== Document segment ==
=== Section Start ===

# `Aerospike.RetryPolicy`
[🔗](https://github.com/luisgabrielroldan/aerospike_driver/blob/v0.3.1/lib/aerospike/retry_policy.ex#L1)

Retry configuration and error classification for the command path.

The retry driver consumes a `t:t/0` value per command and decides, based on
the classification helpers below, whether to re-dispatch an attempt against
the next replica (on a rebalance-class error), re-dispatch against a fresh
pool worker (on a transport-class error), or return the error verbatim (on
anything else).

## Writer discipline

The retry policy is cluster-scoped, not per-node, and is established
once at `Aerospike.start_link/1` time. The Tender computes the
effective policy and publishes it to the `:meta` ETS table under the key
`:retry_opts`; the command path reads it lock-free via `load/1`. Runtime
mutation still stays behind the single-writer boundary that governs every
other published `:meta` entry.

=== Section End ===

In the retry policy documentation, under what key does the Tender publish the effective policy in the `:meta` ETS table?

== Source data ==
=== Section Start ===

Computed properties of LiKAl2S4 (I-4)

LiKAl2S4 was modelled from LiAgAl2S4 (I-4) by replacing Ag by K.

Method
Our DFT code relaxed the cell in r2SCAN, with our DFT code's soft PAW datasets, plane waves to 500 eV, Gaussian smearing of 0.02 eV. That geometry also served for the hybrid HSE06 (VASP). A copy was also relaxed with PBEsol (our DFT code).

Computing times, on virtual CPUs of a shared AMD EPYC server
Method | k-points | One run
r2SCAN (our DFT code) | 7×7×7 | 85 s on 1 CPU
PBEsol (our DFT code) | 7×7×7 | 49 s on 1 CPU
DSH (VASP) | 4×4×4 | not given
HSE06 (VASP) | 4×4×4 | not given
One run is the wall time to compute the 8-atom cell from scratch, at fixed geometry with those k-points, plus any analysis of its bands, orbitals and charges, which differs between methods. One run of DSH (VASP) leaves out the run for its permittivity.

The cell's proportions changed by 34% as it relaxed. The formation energy's elemental references include the S8 molecule.

Structure
The crystal is tetragonal (I-4). Its primitive cell in JSON:
{"lattice_angstrom": [[-3.1926, 3.1926, 4.4425], [3.1926, -3.1926, 4.4425], [3.1926, 3.1926, -4.4425]], "species": ["Li", "Al", "Al", "S", "S", "S", "S", "K"], "fractional": [[0.0, 0.0, 0.0], [0.5, 0.5, 0.0], [0.75, 0.25, 0.5], [0.4272, 0.878, 0.0948], [0.122, 0.2167, 0.5492], [0.7833, 0.3325, 0.9052], [0.6675, 0.5728, 0.4508], [0.25, 0.75, 0.5]]}

Properties
Band gap (eV): r2SCAN gives 4.07, HSE06 gives 4.59, PBEsol gives 3.36
Formation energy (eV/atom): r2SCAN gives −1.429, PBEsol gives −1.226
Volume per atom (Å³): r2SCAN gives 22.64, PBEsol gives 22.14
Mean static permittivity: r2SCAN gives 8.6, PBEsol gives 8.8

In r2SCAN the gap is indirect; the valence edge is mainly S p; the conduction edge is mainly S s and Li s. HLE17 in the program VASP has no result, as it failed a test of convergence.

Stability
At 0 K, r2SCAN finds no imaginary vibration at the zone centre.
Ga3AlAs2Bi2 (P3m1)

Ga3AlAs2Bi2 was derived from Ga3AlAs2Sb2 (P3m1; itself made from GaAs by substitution) by replacing Sb by Bi.

Method
Structure relaxed by PBE in the program VASP. Relaxed separately: the machine-learned potential PET-MAD-S 1.6.

Computing times, on virtual CPUs of a shared server
Method | k-points | One run
PBE (VASP) | 7×7×2 | not given
SCAN (GPAW) | 7×7×2 | 3.1 min on 2 CPUs
PET-MAD-S 1.6 | n/a | under 1 s on 1 CPU
One run is the wall time to compute the 8-atom cell from scratch, at fixed geometry with those k-points, plus any analysis of its bands, orbitals and charges, which differs between methods.

Structure
The crystal is trigonal (P3m1). Its primitive cell in extended XYZ format, in Å:
8
Lattice="4.2927 0 0 -2.1464 3.7176 0 0 0 14.1944" pbc="T T T"
Al 0 2.478 6.929
Ga 2.146 1.239 3.718
Ga 0 2.478 14.043
Ga 2.146 1.239 10.805
As 2.146 1.239 6.231
As 2.146 1.239 13.31
Bi 0 2.478 2.641
Bi 0 2.478 9.719

Stability
At 0 K, PET-MAD-S 1.6 finds no imaginary vibration in a supercell of 32 atoms.

Properties
Formation energy (eV/atom): PBE gives −0.108, PET-MAD-S 1.6 gives −0.187
Volume per atom (Å³): PBE gives 28.32, PET-MAD-S 1.6 gives 27.32
Bulk modulus (GPa): PET-MAD-S 1.6 gives 52

It has no band gap in PBE.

Computed properties of MgCdGa (I-4m2)

MgCdGa was derived from MgCdSi (I-4m2; itself made from Al2Cu by substitution) by replacing Si by Ga.

GPAW relaxed the cell in PBEsol, with GPAW's PBE PAW data sets, plane waves to 550 eV, Gaussian smearing of 0.1 eV. A copy was also relaxed with the machine-learned potential SevenNet-0.

Computing times, on virtual CPUs of a shared server
Method | k-points | One run
PBEsol (GPAW) | 10×10×10 | 62 s on 2 CPUs
SevenNet-0 | n/a | under 1 s on 1 CPU
One run is the wall time to compute the 3-atom cell from scratch, at fixed geometry with those k-points, plus any analysis of its bands, orbitals and charges, which differs between methods.

A machine-learned potential finds that this structure, once disturbed, distorts and gains at least 153 meV per atom. Relaxed with PBEsol (VASP) in place of PBEsol (GPAW), this cell has proportions that differ by 4%, so its geometry is uncertain. The density of states is a broadened average over interpolated bands, and can be 20% or more from the value at the Fermi level itself. The Fermi velocity is from interpolated bands, which at times puts it 10 to 20% too low.

The crystal is tetragonal (I-4m2). Its primitive cell in JSON:
{"lattice_angstrom": [[-2.4114, 2.4114, 2.9353], [2.4114, -2.4114, 2.9353], [2.4114, 2.4114, -2.9353]], "species": ["Mg", "Ga", "Cd"], "fractional": [[0.5, 0.5, 0.0], [0.25, 0.75, 0.5], [0.75, 0.25, 0.5]]}

At 0 K, SevenNet-0 finds it unstable against strain. In PBEsol it is unstable against its elements.

Formation energy (eV/atom): PBEsol gives 0.149, SevenNet-0 gives 0.071
Volume per atom (Å³): PBEsol gives 22.76, SevenNet-0 gives 24.02
Density of states at E_F (states/eV per atom): PBEsol gives 0.43
Mean Fermi velocity (10⁵ m/s): PBEsol gives 11.1

It has no band gap in PBEsol.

MgLaCu2Al (I-4m2)

The starting structure is a calculated one from the Alexandria database (agm005021274).

Structure relaxed by r2SCAN in our DFT code. Also run on that structure: the hybrid HSE06 (our DFT code). Relaxed separately: PBEsol (our DFT code) and the machine-learned potential PET-OMat-S.

Computing times, on virtual CPUs of a shared AMD EPYC server
Method | k-points | One run
r2SCAN (our DFT code) | 9×9×9 | 46 s on 1 CPU
r2SCAN (VASP) | 9×9×9 | not given
PBEsol (our DFT code) | 9×9×9 | 37 s on 1 CPU
TM (VASP) | 9×9×9 | not given
r2SCAN+SOC (our DFT code) | 9×9×9 | 70 s on 2 CPUs
HSE06 (our DFT code) | 9×9×9 | 1.7 min on 8 CPUs
HSEsol (our DFT code) | 9×9×9 | 1.9 min on 8 CPUs
PET-OMat-S | n/a | under 1 s on 1 CPU
One run is the wall time to compute the 5-atom cell from scratch, at fixed geometry with those k-points, plus any analysis of its bands, orbitals and charges, which differs between methods.

HSE06 tends to make a metal's bands too wide and its moments too large, so a GGA is often nearer to measurement. The density of states is a broadened average over interpolated bands, and can be 20% or more from the value at the Fermi level itself.

The crystal is tetragonal (I-4m2). Its primitive cell in JSON:
{"lattice_angstrom": [[4.1819, 0.0, 0.0], [0.0, 4.1819, 0.0], [2.0909, 2.0909, 5.6564]], "species": ["Mg", "Al", "Cu", "Cu", "La"], "fractional": [[0.25, 0.75, 0.5], [0.75, 0.25, 0.5], [0.6108, 0.6108, 0.7785], [0.3892, 0.3892, 0.2215], [0.0, 0.0, 0.0]]}

Property | r2SCAN | HSE06 | PBEsol | PET-OMat-S
Formation energy (eV/atom) | −0.248 | n/a | −0.219 | −0.264
Volume per atom (Å³) | 19.78 | n/a | 19.26 | 19.95
Bulk modulus (GPa) | n/a | n/a | 75 | 67
Density of states at E_F (states/eV per atom) | 0.77 | 0.66 | 0.78 | n/a
Highest phonon at Γ (cm⁻¹) | n/a | n/a | 297 | 286

It has no band gap in r2SCAN. It has none in HSE06 or HSEsol either.

At 0 K, PBEsol finds no imaginary vibration at the zone centre.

Crystal record: CoCu3Au4In4 (P2/m)

This crystal was derived from NiAuIn (Imma) by replacing Ni by Cu, then replacing 25% of the Cu by Co in an ordered pattern.

r2SCAN: meta-GGA DFT (VASP), gave the structure
PBEsol: plane-wave DFT (VASP), relaxed for itself
PET-OMat-S: machine-learned potential, relaxed for itself

Computing times, on virtual CPUs of a shared Intel Xeon server
Method | k-points | One run
r2SCAN (VASP) | 6×6×5 | not given
PBEsol (VASP) | 6×6×5 | not given
PET-OMat-S | n/a | under 1 s on 1 CPU
PBEsol+DMFT (w2dynamics) | 6×6×6 | 14 min on 16 CPUs
One run is the wall time to compute the 12-atom cell from scratch, at fixed geometry with those k-points, plus any analysis of its bands, orbitals and charges, which differs between methods. DMFT's k-points and times are for primitive cells, which can have fewer atoms, and one run covers its bands and all the iterations of its loop.

The properties listed below are for a state with no moment on Co. The density of states is a broadened average over interpolated bands, and can be 20% or more from the value at the Fermi level itself.

{"space_group": "P2/m (No. 10)", "abc_angstrom": [5.573, 6.728, 6.041], "angles": [90, 91.47, 90], "sites": [["Co", "1c", 0, 0, 0.5], ["Cu", "1e", 0.5, 0.5, 0], ["Cu", "1b", 0, 0.5, 0], ["Cu", "1g", 0.5, 0, 0.5], ["In", "4o", 0.2441, 0.2471, 0.7461], ["Au", "4o", 0.253, 0.2475, 0.2482]]}

Formation energy (eV/atom): r2SCAN gives −0.057, PBEsol gives −0.038, PET-OMat-S gives −0.052
Volume per atom (Å³): r2SCAN gives 18.87, PBEsol gives 18.44, PET-OMat-S gives 19.43
Bulk modulus (GPa): PET-OMat-S gives 86
Density of states within 0.4 eV of E_F (states/eV per atom): r2SCAN gives 0.37, PBEsol gives 0.39

It has no band gap in r2SCAN. Dynamical mean-field theory (PBEsol+DMFT in w2dynamics; U = 7.3 eV and J = 0.88 eV on Co d) describes the paramagnet at 600 K. Such results depend on U and J. The paramagnet is a Fermi liquid. It has a mass enhancement of 1.2 and no large unscreened d moment.

At 0 K, PET-OMat-S finds a vibration that is very soft or unstable. Its r2SCAN energy of mixing from CuAuIn and CoAuIn in the Imma structure is +7 meV/atom.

Sc2LiAl2 (P4/mbm)

Sc2LiAl2 was derived from Sc2AgGa2 (P4/mbm) by replacing Ag by Li, then replacing Ga by Al.

The geometry is from r2SCAN (our DFT code, 500 eV cutoff) under symmetry constraints. Values from the hybrid HSE06 (our DFT code), PBEsol (our DFT code) and the machine-learned potential PET-OMAD-S follow a separate relaxation.

Computing times, on virtual CPUs of a shared AMD EPYC server
Method | k-points | One run
r2SCAN (our DFT code) | 4×4×7 | 24 s on 1 CPU
r2SCAN (GPAW) | 4×4×7 | not given
PBEsol (our DFT code) | 4×4×7 | 16 s on 1 CPU
r2SCAN+rVV10 (our DFT code) | 4×4×7 | 23 s on 4 CPUs
HSE06 (our DFT code) | 4×4×7 | 58 s on 2 CPUs
HSE12s (our DFT code) | 4×4×7 | 60 s on 2 CPUs
PET-OMAD-S | n/a | under 1 s on 1 CPU
One run is the wall time to compute the 10-atom cell from scratch, at fixed geometry with those k-points, plus any analysis of its bands, orbitals and charges, which differs between methods.

HSE06 tends to make a metal's bands too wide and its moments too large, so a GGA is often nearer to measurement. The density of states is a broadened average over interpolated bands, and can be 20% or more from the value at the Fermi level itself. The k-mesh alone can make changes of about 3% in the density of states, so its trend here is hardly resolved.

The crystal is tetragonal (P4/mbm). Its primitive cell in extended XYZ format, in Å:
10
Lattice="6.8799 0 0 0 6.8799 0 0 0 4.2799" pbc="T T T"
Sc 1.124 4.564 0
Sc 5.756 2.316 0
Sc 2.316 1.124 0
Sc 4.564 5.756 0
Al 2.503 5.943 2.14
Al 4.377 0.937 2.14
Al 0.937 2.503 2.14
Al 5.943 4.377 2.14
Li 0 0 2.14
Li 3.44 3.44 2.14

At 0 K, PBEsol finds no imaginary vibration at the zone centre.

Property | r2SCAN | HSE06 | PBEsol | PET-OMAD-S
Formation energy (eV/atom) | −0.266 | −0.285 | −0.236 | −0.223
Volume per atom (Å³) | 20.26 | 20.22 | 19.76 | 19.81
Bulk modulus (GPa) | n/a | n/a | 61 | 54
Density of states within 0.4 eV of E_F (states/eV per atom) | 0.70 | 0.56 | 0.76 | n/a
Shear modulus (GPa) | n/a | n/a | 34 | 22
Debye temperature from elasticity (K) | n/a | n/a | 445 | 365

It has no band gap in r2SCAN, and the states at the Fermi level are mainly Sc d. It has none in HSE06 or HSE12s either. GAM in the program VASP disagrees on the formation energy, giving −0.013 eV/atom.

=== Section End ===

== Response area ==
`:retry_opts`